Algonquin officials have completed an analysis on how video gambling was faring in neighboring towns, leading up to a possible March vote on whether to allow it in their village.

The analysis looked at the impact video gambling was having in Kane, McHenry and Lake counties over a six-month period.

When it came to crime, the analysis concluded there were no noticeable increases in calls for police service since the terminals went live, though the machines had only been active for a month or two at the time of the study.

Carpentersville, East Dundee, West Dundee, Sleepy Hollow, Gilberts, Hampshire and Pingree Grove approved video gambling after the state regulated it last year.

The Algonquin study looked at the 84 terminals that were in operation across the region from October through December, and determined revenues continued to increase as more machines went online.

"The main reason that I'm supporting it is to support our businesses," Algonquin Trustee Robert Smith said. "Most of the surrounding communities have also embraced this, so it also gives our local businesses an even chance."

Algonquin Trustee Jerry Glogowski and Village President John Schmitt aren't sold.

"Gambling isn't one of the things that I have envisioned for the village of Algonquin," Schmitt said, adding that the board rejected off-track betting in the past. "We've got a board of seven people and we've got businesses in town that are very much in favor of having video gambling.
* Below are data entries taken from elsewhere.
Relaxed point defects in TlNdP2S7 (P21/c)

Each is one defect in a periodic cell, named by the atoms that it adds and removes. Nearby atoms may have rearranged, and its site needn't be the most stable one. Unless it was free, the lattice is the bulk crystal's, which may come from another functional.

One interstitial S atom (Nd8P16S57Tl8, charge -3, atomic moments summing to 0.6 μB), relaxed in r2SCAN+rVV10:
89
Lattice="9.567 0 9.0288 9.701 0 -9.0089 0.067 12.2681 -9.0189" pbc="T T T"
S 10.845 11.573 -15.306
S 7.286 11.522 -14.188
P 11.854 10.988 -13.69
S 10.965 9.666 -12.452
S 11.073 6.544 -11.019
S 14.398 11.447 -10.674
S 4.47 11.83 -10.661
S 8.411 3.656 -10.151
Tl 8.62 9.943 -10.11
S 7.262 6.825 -9.708
S 13.718 7.961 -9.673
S 4.017 8.379 -9.709
S 11.299 11.878 -9.681
S 1.267 11.941 -9.613
P 11.907 7.108 -9.299
P 7.529 4.899 -8.844
S 12.118 5.253 -8.292
S 10.896 8.418 -8.167
Nd 13.085 10.298 -8.091
Nd 3.418 10.95 -8.092
Tl 10.232 2.343 -7.888
S 6.469 9.78 -7.635
S 15.916 9.769 -7.629
S 8.495 5.423 -7.174
P 16.19 11.716 -7.161
P 6.994 11.649 -7.12
S 10.71 11.079 -6.646
P 3.169 5.719 -6.366
P 12.677 5.597 -6.268
S 4.82 6.881 -6.168
S 14.281 6.834 -6.139
S 3.506 3.803 -5.845
S 13.039 3.703 -5.684
Tl 8.803 8.461 -5.672
Tl 18.368 8.493 -5.662
Nd 15.857 4.36 -5.454
Nd 6.335 4.35 -5.431
S 8.575 2.466 -5.329
S 1.677 6.478 -5.248
S 3.957 10.22 -5.189
S 13.527 10.212 -5.222
S 11.194 6.364 -5.146
S 7.581 11.486 -5.076
P 11.694 11.099 -4.861
P 7.487 1.162 -4.239
S 5.684 1.986 -3.9
S 8.237 5.875 -3.857
S 17.717 5.864 -3.854
S 12.047 0.632 -3.771
S 15.358 1.94 -3.843
Nd 3.542 7.848 -3.58
S 10.829 9.763 -3.564
Tl 1.061 3.664 -3.548
Nd 13.045 7.94 -3.547
Tl 10.679 3.81 -3.164
S 15.903 8.546 -3.212
S 6.36 8.559 -3.23
S 5.155 5.423 -2.886
S 14.616 5.418 -2.856
P 6.759 6.647 -2.723
P 16.244 6.618 -2.713
S 8.297 0.558 -2.519
S 3.509 2.942 -2.147
S 10.887 6.884 -1.853
P 12.701 0.382 -1.781
P 2.864 1.018 -1.377
S 13.046 2.306 -1.263
Tl 8.854 9.974 -1.156
Nd 15.846 1.686 -0.942
S 8.371 3.546 -0.942
Nd 5.967 1.776 -0.825
S 7.361 6.843 -0.693
P 11.842 7.48 -0.185
P 7.485 4.914 0.222
S 8.244 0.214 0.626
S 3.25 1.663 0.562
S 12.133 5.535 0.647
S 17.61 0.187 0.725
S 15.333 4.036 0.698
S 5.634 4.214 0.674
S 10.893 8.728 1.059
S 14.483 0.614 1.622
Tl 10.891 1.757 1.72
S 5.355 0.618 1.87
S 8.4 5.462 1.921
S 8.326 2.474 3.441
S 11.796 0.713 4.726
P 7.497 1.183 4.747
S 8.446 0.769 6.457

One interstitial Nd atom (Nd9P16S56Tl8, charge +3), relaxed in r2SCAN+rVV10:
89
Lattice="9.567 0 9.0288 9.701 0 -9.0089 0.067 12.2681 -9.0189" pbc="T T T"
S 10.921 11.563 -15.416
S 7.256 11.502 -14.222
P 11.853 11.056 -13.725
S 10.896 9.77 -12.499
S 6.404 8.588 -12.21
S 10.786 6.811 -10.892
S 4.674 11.505 -10.666
S 14.292 11.606 -10.585
S 8.528 3.584 -10.104
Tl 8.573 9.975 -10.144
S 13.174 8.713 -9.853
S 7.4 6.846 -9.733
S 11.143 12.101 -9.703
S 4.108 8.11 -9.56
S 1.596 12.027 -9.623
P 11.57 7.547 -9.237
P 7.613 4.91 -8.902
Nd 15.031 7.078 -8.718
S 12.373 5.705 -8.378
Nd 3.467 10.509 -8.033
Tl 10.708 2.361 -7.913
S 10.68 8.718 -7.908
Nd 12.926 10.807 -7.918
S 6.298 9.86 -7.692
S 15.747 9.852 -7.697
S 8.55 5.356 -7.191
P 6.67 11.788 -7.203
P 16.262 11.794 -7.201
P 3.095 5.595 -6.268
S 10.717 11.655 -6.28
P 12.759 5.74 -6.24
S 4.766 6.733 -6.024
S 14.458 6.911 -5.994
S 13.135 3.808 -5.905
S 3.426 3.664 -5.784
Nd 6.264 4.14 -5.746
Tl 8.479 8.437 -5.624
Tl 18.439 8.62 -5.573
S 8.524 2.384 -5.516
Nd 16.004 4.337 -5.37
S 1.594 6.356 -5.159
S 11.295 6.534 -5.177
S 7.239 11.539 -5.181
S 3.978 10.257 -5.135
S 13.527 10.303 -5.13
P 11.717 11.081 -4.639
P 7.502 1.152 -4.302
S 7.927 5.678 -3.982
S 5.717 2.016 -3.86
S 15.339 1.994 -3.874
S 17.814 5.925 -3.876
S 12.031 0.711 -3.836
Nd 3.392 7.888 -3.645
S 10.802 9.737 -3.454
Tl 1.015 3.717 -3.377
Tl 10.74 3.791 -3.411
Nd 13.142 8 -3.396
S 6.308 8.518 -2.976
S 14.707 5.449 -2.878
P 6.688 6.564 -2.709
P 16.334 6.652 -2.714
S 8.402 0.557 -2.625
S 4.931 5.61 -2.332
S 11.025 6.713 -1.9
P 3.007 0.483 -1.768
P 12.605 0.535 -1.805
S 3.417 2.403 -1.278
S 12.995 2.463 -1.344
Tl 8.76 10.013 -1.142
Nd 6.22 1.654 -0.983
Nd 15.838 1.757 -0.997
S 8.626 3.39 -0.945
S 7.82 6.666 -0.837
P 11.856 7.292 -0.165
P 7.805 4.76 0.231
S 15.309 4.183 0.478
S 5.868 4.195 0.647
S 17.676 0.199 0.661
S 8.096 0.271 0.697
S 12.092 5.386 0.735
S 10.837 8.583 0.99
Tl 10.74 2.318 1.236
S 4.987 0.737 1.622
S 14.639 0.826 1.696
S 8.582 5.433 1.927
S 8.448 2.453 3.535
P 7.453 1.167 4.731
S 11.933 0.72 5.262
S 8.363 0.629 6.424

One interstitial Nd atom (Nd9P16S56Tl8, charge +2, atomic moments summing to 0.6 μB), relaxed in r2SCAN+rVV10:
89
Lattice="9.567 0 9.0288 9.701 0 -9.0089 0.067 12.2681 -9.0189" pbc="T T T"
S 10.97 11.679 -15.444
S 7.252 11.485 -14.23
P 11.87 11.122 -13.754
S 10.894 9.812 -12.58
S 6.414 8.574 -12.166
S 10.636 7.021 -11.072
S 4.664 11.518 -10.681
S 14.302 11.597 -10.587
S 8.529 3.568 -10.099
Tl 8.689 9.892 -10.094
S 13.172 8.724 -9.961
S 7.385 6.816 -9.712
S 11.154 12.087 -9.686
S 1.593 12.063 -9.628
S 4.103 8.148 -9.536
P 11.614 7.437 -9.395
P 7.629 4.886 -8.879
S 12.436 5.642 -8.808
Nd 14.914 7.026 -8.74
Nd 3.483 10.56 -8.04
Tl 10.786 2.46 -7.901
S 10.802 8.549 -7.92
Nd 12.912 10.712 -7.929
S 15.753 9.817 -7.701
S 6.307 9.877 -7.692
S 8.584 5.337 -7.18
P 6.692 11.797 -7.202
P 16.237 11.766 -7.207
P 3.122 5.595 -6.285
S 10.721 11.606 -6.29
P 12.607 5.714 -6.161
S 4.785 6.75 -6.055
S 14.371 6.88 -5.995
S 3.46 3.67 -5.786
S 13.06 3.768 -5.801
Nd 6.295 4.171 -5.686
Tl 8.657 8.426 -5.618
Tl 18.366 8.56 -5.55
S 8.532 2.37 -5.509
Nd 15.897 4.33 -5.383
S 1.612 6.353 -5.189
S 3.998 10.316 -5.153
S 7.256 11.549 -5.181
S 13.533 10.3 -5.115
S 11.23 6.465 -4.884
P 11.727 11.087 -4.634
P 7.507 1.132 -4.305
S 7.996 5.706 -3.974
S 5.724 2.005 -3.866
S 15.326 1.982 -3.851
S 17.751 5.874 -3.888
S 12.044 0.748 -3.809
Nd 3.395 7.928 -3.708
Tl 10.76 3.779 -3.366
Nd 13.127 7.991 -3.381
S 10.818 9.776 -3.411
Tl 1.047 3.855 -3.306
S 6.359 8.543 -3.048
S 14.669 5.445 -2.843
P 6.716 6.595 -2.744
P 16.31 6.628 -2.695
S 8.389 0.518 -2.626
S 4.964 5.623 -2.433
P 3 0.501 -1.785
P 12.616 0.529 -1.781
S 10.992 6.789 -1.829
S 3.43 2.416 -1.298
S 13.004 2.45 -1.29
Tl 8.76 9.991 -1.1
Nd 6.229 1.647 -0.989
Nd 15.838 1.739 -0.98
S 8.609 3.399 -0.953
S 7.765 6.675 -0.816
P 11.854 7.342 -0.109
P 7.769 4.759 0.223
S 15.338 4.144 0.538
S 5.835 4.17 0.622
S 17.66 0.19 0.676
S 8.114 0.274 0.691
S 12.109 5.407 0.729
S 10.868 8.628 1.081
Tl 10.704 2.303 1.279
S 5.015 0.76 1.625
S 14.604 0.777 1.689
S 8.548 5.403 1.927
S 8.418 2.489 3.566
P 7.446 1.175 4.746
S 11.923 0.741 5.244
S 8.352 0.614 6.435

One interstitial Tl atom (Nd8P16S56Tl9, charge +3), relaxed in r2SCAN+rVV10:
89
Lattice="9.567 0 9.0288 9.701 0 -9.0089 0.067 12.2681 -9.0189" pbc="T T T"
S 11.149 11.86 -15.413
Tl 9.26 10.109 -14.938
S 7.143 11.651 -14.165
P 12.051 11.215 -13.665
S 10.898 9.927 -12.608
S 10.899 6.869 -10.965
S 4.768 11.541 -10.701
S 14.352 11.542 -10.621
S 8.476 3.683 -10.08
Tl 8.678 9.907 -10.101
S 7.257 6.83 -9.742
S 13.626 8.17 -9.659
S 1.66 11.946 -9.696
S 11.225 12.011 -9.707
P 11.803 7.379 -9.252
P 7.528 4.931 -8.807
S 12.063 5.45 -8.387
Tl 10.67 2.49 -8.078
Nd 3.609 10.531 -8.121
Nd 13.061 10.506 -8.056
S 10.835 8.647 -8.029
S 6.392 9.862 -7.712
S 15.912 9.871 -7.695
S 8.482 5.499 -7.152
P 6.763 11.791 -7.207
P 16.213 11.809 -7.244
P 12.665 5.621 -6.362
S 10.879 11.608 -6.412
P 3.019 5.754 -6.342
S 4.642 6.954 -6.175
S 14.335 6.769 -6.141
S 12.952 3.665 -5.915
S 3.378 3.837 -5.81
S 8.493 2.557 -5.551
Tl 17.893 7.461 -5.584
Tl 8.684 8.478 -5.632
Nd 15.762 4.156 -5.53
Nd 6.241 4.463 -5.486
S 11.21 6.394 -5.205
S 1.54 6.52 -5.176
S 13.609 10.221 -5.185
S 7.367 11.534 -5.193
S 4.085 10.331 -5.117
P 11.81 11.056 -4.733
P 7.552 1.35 -4.276
S 5.728 2.101 -3.853
S 12.143 0.826 -3.764
S 15.351 1.913 -3.837
S 17.681 5.549 -3.751
S 8.12 5.888 -3.835
Nd 13.055 7.868 -3.591
Nd 3.46 7.934 -3.534
S 10.863 9.758 -3.522
Tl 1.22 3.791 -3.361
Tl 10.681 3.852 -3.359
S 15.981 8.397 -3.351
S 6.29 8.578 -3.17
S 4.999 5.465 -2.884
S 14.561 5.321 -2.845
P 16.187 6.491 -2.679
P 6.638 6.648 -2.709
S 8.507 0.727 -2.649
S 10.805 6.876 -1.896
P 3.05 0.455 -1.826
P 12.694 0.514 -1.727
S 3.408 2.382 -1.316
Tl 8.649 9.977 -1.278
S 13.051 2.43 -1.226
Nd 6.237 1.728 -0.958
S 8.438 3.641 -1.027
Nd 15.874 1.753 -0.947
S 7.241 6.863 -0.665
S 13.601 8.17 -0.692
P 11.782 7.393 -0.238
P 7.423 4.921 0.12
S 8.151 0.274 0.641
S 5.62 4.132 0.569
S 15.304 4.107 0.669
S 11.975 5.497 0.683
S 17.725 0.253 0.757
S 10.894 8.738 1.003
Tl 10.682 2.286 1.2
S 14.555 0.754 1.622
S 5.062 0.73 1.659
S 8.432 5.279 1.871
S 8.423 2.473 3.536
P 7.495 1.167 4.748
S 12.021 0.692 5.187
S 8.417 0.663 6.449

One interstitial Tl atom (Nd8P16S56Tl9, charge +1), loosely relaxed in r2SCAN+rVV10:
89
Lattice="9.567 0 9.0288 9.701 0 -9.0089 0.067 12.2681 -9.0189" pbc="T T T"
S 10.927 11.472 -15.258
S 7.182 11.554 -14.322
Tl 9.383 9.057 -14.006
P 12.016 11.124 -13.601
S 11.26 9.92 -12.153
S 10.985 6.814 -10.968
S 4.627 11.476 -10.677
S 14.24 11.65 -10.613
S 8.491 3.649 -10.111
Tl 8.587 9.926 -10.097
S 7.354 6.843 -9.816
S 11.131 12.205 -9.668
S 13.666 8.176 -9.586
S 1.561 11.976 -9.605
P 11.839 7.362 -9.242
P 7.563 4.944 -8.877
S 12.065 5.427 -8.375
S 10.823 8.638 -8.062
Nd 12.949 10.627 -8.101
S 15.761 10.114 -8.012
Nd 3.447 10.463 -8.03
Tl 10.621 2.388 -7.93
S 6.291 9.833 -7.74
P 16.195 11.954 -7.295
S 8.501 5.452 -7.187
P 6.646 11.76 -7.225
Tl 16.889 7.698 -6.807
S 10.768 11.606 -6.381
P 12.605 5.578 -6.342
P 3.098 5.722 -6.303
S 14.236 6.774 -6.103
S 4.744 6.897 -6.148
S 12.998 3.656 -5.888
S 3.424 3.794 -5.799
Tl 8.63 8.437 -5.682
S 8.467 2.452 -5.482
Nd 15.857 4.233 -5.488
Nd 6.268 4.35 -5.521
S 11.159 6.365 -5.195
S 1.628 6.503 -5.16
S 13.516 10.218 -5.213
S 7.258 11.5 -5.208
S 4.073 10.287 -5.128
P 11.718 11.021 -4.722
P 7.443 1.159 -4.334
S 17.714 5.877 -4.002
S 15.289 1.933 -3.892
S 5.655 2.003 -3.896
S 8.151 5.817 -3.912
S 12.051 0.813 -3.826
Nd 3.57 7.881 -3.508
Nd 13.033 7.856 -3.547
S 10.784 9.702 -3.515
Tl 1.023 3.839 -3.417
Tl 10.669 3.797 -3.397
S 15.866 8.519 -3.27
S 6.377 8.501 -3.123
S 5.059 5.385 -2.863
S 14.658 5.361 -2.884
P 16.264 6.592 -2.792
S 8.335 0.498 -2.676
P 6.705 6.549 -2.727
S 10.859 6.742 -1.9
P 2.945 0.429 -1.79
P 12.589 0.624 -1.775
S 3.327 2.36 -1.328
S 12.976 2.546 -1.31
S 8.422 3.425 -1.153
Tl 8.649 10.024 -1.189
Nd 6.144 1.645 -1.012
Nd 15.793 1.829 -0.991
S 7.43 6.667 -0.722
S 13.555 8.153 -0.651
P 11.755 7.329 -0.211
P 7.559 4.705 0.117
S 5.7 4.051 0.586
S 15.31 4.183 0.608
S 8.051 0.264 0.662
S 17.676 0.418 0.684
S 12.056 5.45 0.719
S 10.759 8.595 1
Tl 10.627 2.409 1.201
S 4.943 0.683 1.634
S 14.513 0.891 1.633
S 8.568 5.08 1.812
S 8.39 2.414 3.543
P 7.413 1.127 4.733
S 11.877 0.651 5.23
S 8.292 0.61 6.449

One interstitial Tl atom (Nd8P16S56Tl9, charge +2, atomic moments summing to 0.7 μB), loosely relaxed in r2SCAN+rVV10:
89
Lattice="9.567 0 9.0288 9.701 0 -9.0089 0.067 12.2681 -9.0189" pbc="T T T"
S 10.973 11.54 -15.337
Tl 9.825 8.857 -14.562
S 7.31 11.543 -14.268
P 12.02 11.131 -13.664
S 11.112 9.889 -12.32
S 10.925 6.826 -10.965
S 4.715 11.52 -10.682
S 14.308 11.564 -10.622
S 8.479 3.655 -10.056
Tl 8.592 9.954 -10.148
S 7.284 6.839 -9.769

Everybody's got their own opinion on it."

Establishments licensed to serve alcohol are the only ones allowed to have video gaming terminals, and there are 42 such venues in Algonquin.

Jeff Battaglia, owner of the Riverview Restaurant and Tavern, would love to see video gambling become a reality since times have been tough at the eatery in this economy, he said.

"We're not just on Main Street in Algonquin, we are a Main Street American business, Battaglia said. "If the state of Illinois wants to throw the small businesses a bone to generate some extra revenue, I think it's welcome."

The village board next meets March 5.